(Source passage begins)

Ex Parte Western Union Tel. Co. v. Baker.
Delay in Delivering Telegram.
(Decided December 16, 1915.
70 South. 633.)
Telegraphs and Telephones; Delay in Delivery; Evidence. — Where the action was for delay in delivering a telegram, the testimony of the manager of the telegraph company as to what the messenger boy said to him, and as to what he said to the boy in and about the delivery of the telegram, and pending delivery thereof, as to ascertaining the whereabouts of the addressee, along with acts relating to the service which defendant had obligated itself to perform, was admissible as part of the res gestae.
Certiorari to Court of Appeals.
B. N. Baker sued the Western Union Telegraph Company for damages for delay in delivering a telegram, and obtained judgment therefor. The telegraph Company appealed to the Court of Appeals, where the judgment was affirmed. (14 Ala. App., 69 South. 246.) Defendant telegraph company brings certiorari to review and revise such judgment.

(Source passage ends)

> Using the information
A) Decide whether each statement agrees with the telegram case report above, answering yes or no and quoting the report's deciding words exactly.
(i) The Court of Appeals affirmed the judgment.
(ii) The manager's testimony about what the messenger boy said to him was inadmissible.
(iii) It is B. N. Baker who brings certiorari.
B) Using the telegram case report, give a short answer to each of these, marked the same way.
(i) On what date was the case decided?
(ii) Whose whereabouts were to be ascertained?
(iii) For what did B. N. Baker seek damages?

(Provided data begins)

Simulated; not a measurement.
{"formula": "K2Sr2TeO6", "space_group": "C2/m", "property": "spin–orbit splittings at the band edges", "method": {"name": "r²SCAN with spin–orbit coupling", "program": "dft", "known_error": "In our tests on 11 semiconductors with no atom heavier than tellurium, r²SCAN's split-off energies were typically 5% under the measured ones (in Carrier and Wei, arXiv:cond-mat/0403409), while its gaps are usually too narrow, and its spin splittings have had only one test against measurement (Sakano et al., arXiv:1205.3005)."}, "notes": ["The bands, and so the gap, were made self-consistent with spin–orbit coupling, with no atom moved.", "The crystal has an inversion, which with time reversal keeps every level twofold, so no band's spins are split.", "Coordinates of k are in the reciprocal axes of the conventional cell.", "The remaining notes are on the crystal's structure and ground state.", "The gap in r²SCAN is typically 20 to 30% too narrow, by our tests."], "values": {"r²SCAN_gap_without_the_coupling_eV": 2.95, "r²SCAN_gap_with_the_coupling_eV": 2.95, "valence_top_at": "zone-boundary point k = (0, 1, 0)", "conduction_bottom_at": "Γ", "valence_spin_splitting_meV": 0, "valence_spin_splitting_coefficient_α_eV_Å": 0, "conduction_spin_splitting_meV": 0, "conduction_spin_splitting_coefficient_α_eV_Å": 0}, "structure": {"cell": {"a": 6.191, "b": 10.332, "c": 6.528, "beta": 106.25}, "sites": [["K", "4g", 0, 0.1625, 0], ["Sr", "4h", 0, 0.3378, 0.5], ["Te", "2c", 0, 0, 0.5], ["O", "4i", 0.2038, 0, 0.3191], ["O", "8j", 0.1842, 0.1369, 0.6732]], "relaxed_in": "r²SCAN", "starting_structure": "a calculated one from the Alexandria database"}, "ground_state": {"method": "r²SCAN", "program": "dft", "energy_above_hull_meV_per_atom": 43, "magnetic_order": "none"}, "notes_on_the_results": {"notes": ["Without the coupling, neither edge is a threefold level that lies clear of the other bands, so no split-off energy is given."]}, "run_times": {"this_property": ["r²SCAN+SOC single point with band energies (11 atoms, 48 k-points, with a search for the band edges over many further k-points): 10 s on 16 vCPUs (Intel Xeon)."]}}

(Provided data ends)

> Solution set
A)
(i) Yes: "where the judgment was affirmed"
(ii) No: "was admissible as part of the res gestae"
(iii) No: "Defendant telegraph company brings certiorari"

B)
(i) December 16, 1915
(ii) The addressee's
(iii) Delay in delivering a telegram